The finding of the sacred remains of St. James, the Son of Thunder, by Bishop Teodomirus signalled the general call to war against the Moorish (Islamic) invaders, who had by then the control of the greatest part of the Peninsula, the Northwest excepted, and had even entered into France, menacing the rest of Christendom. A small militia under King Don Pelayo had already repelled the invaders at the battle of Covadonga, in 718, starting the Reconquista of Spain.

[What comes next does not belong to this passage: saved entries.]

Values estimated by a neural network for materials that may not exist (not simulated directly).

| formula | symmetry | functional | small-sphere absorption in water over the 700–1350 nm range [μm²/μm³] |
|---|---|---|---|
| Ca2 O6 Pt1 Sc1 | #225 | ML-r²SCAN | 4.7 |
| NiPt5 | P-62m | ML-r²SCAN | 2.7 |
| N1 Sc3 Sn1 | #221 | ML-r²SCAN | 8.3 |
| Ca3 Ge1 Ir4 Zn1 | #12 | ML-r²SCAN | 5.3 |
| C4 Pt5 Sr2 | #69 | ML-r²SCAN | 6.1 |
| As1 Bi2 Ni3 Se12 | #164 | ML-r2SCAN+rVV10 | 4.1 |
| Au4 Ba1 In2 Mg1 | #166 | ML-r²SCAN | 3.4 |
| Ca3TiSe2 | Immm | ML-r2SCAN+rVV10 | 7.3 |
| Ag16 Au16 Ba9 La3 | #12 | ML-r²SCAN | 6.2 |
| Ir1 Rh2 Zn8 | #8 | ML-r²SCAN | 5.1 |
| Ga1 Sn1 Ta1 | #153 | ML-r²SCAN | 4.2 |
| Sr24ScTi7Pd8 | Amm2 | ML-r²SCAN | 7.2 |
| Pd9RhSn2 | P4/mmm | ML-r²SCAN | 3.5 |
| Ir2 Y2 Zr1 | #71 | ML-r²SCAN | 5.5 |
| Sc3Ta2Ga3 | P63/mcm | ML-r²SCAN | 4.5 |
| Ag1 Au9 Pt2 | #123 | ML-r²SCAN | 4.7 |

It was at Clavijo, in 845, that the forces of King Ramiro I defeated the far superior army of Abderraman II. The galvanizing cry of the Christian soldiers was ¡Santiago y cierra España!, "For St. James, and close ranks, Spain!" The General Chronicle of King Alfonso X the Wise reports a miraculous event during the battle of Clavijo, which gave the cult of St. James a dramatic configuration. According to witnesses, Santiago was seen descending from the sky mounted on a white horse, having in one hand a snow-white banner on which was displayed a blood red cross, and in the other a sword, en un cavallo blanco con una senya blanca et grand espada reluzient en la mano. We may interpret this intervention of St. James as a precise fact or as a poetic licence; what matters is the undeniable fact of the miraculous protection of the Son of Thunder, who will become from this time on the Patron of Spain. The imagery will present him thereafter as a knight on a white horse, carrying a banner with the Cross of Santiago and wielding a flashing sword. Protector of Christendom, he became Santiago Matamoros, the Moor slayer. And the Mozarabic Office salutes him from then on as Defensor Almae Hispaniae, Jacobe, vindex hostium, "James, defender of the soul of Spain, punisher of its enemies."
If Islam was able to subjugate the Visigothic monarchy with the help of the Prophet Mohammed, the small Christian troops will counterattack with the assistance of St. James. As Américo Castro put it, Cruzadas versus Alcoranadas, or the Cross against the Koran.
The vocation of the Son of Thunder for combat against the infidels manifested itself in countless occasions during the Reconquista and every war in defence of Holy Religion, up to our days. Caudillo de Cruzados, "commander of crusaders," he was invoked by the soldiers fighting the Reds during the Spanish civil war (1936-1939) and especially during the decisive battle of the river Ebro. Generalissimo Francisco Franco went as far as stating: "If one wants to get rid of Spain, take away Santiago."
Santiago Matamoros, in the words of Félix Sardá y Salvany, the great Catalan anti-Liberal apologist, "is the most perfect and adequate representation of the faith of our people; the faith of Spain is indeed a militant faith; this is what has characterized us always an even nowadays; this is what makes incomprehensible to foreigners the major part of our history’s pages, as well as the attitudes and events of today’s Spain. One must understand that we are and want to remain heirs and disciples of an armed apostle and of a Santiago fighting bloody battles on horseback: this is the key to decipher the enigma of our apparently strange national character."
Indeed, the Catholic history of Spain is founded upon the blood of countless martyrs, from the early disciples of Santiago until those who in the tragic and glorious epopee of 1936-1939 died with a smile, forgiving their assassins and crying ¡Viva Cristo Rey!
The restoration of Christendom requires, today as ever, a militant approach to every facet of life, and Santiago is perhaps our best model. Una manu sua faciebat opus et altera tenebat gladium. Work and combat, under Mary’s protection; we should make ours these two lessons of Santiago: constant work and militant attitude in order to defend the principles of Catholic civilization.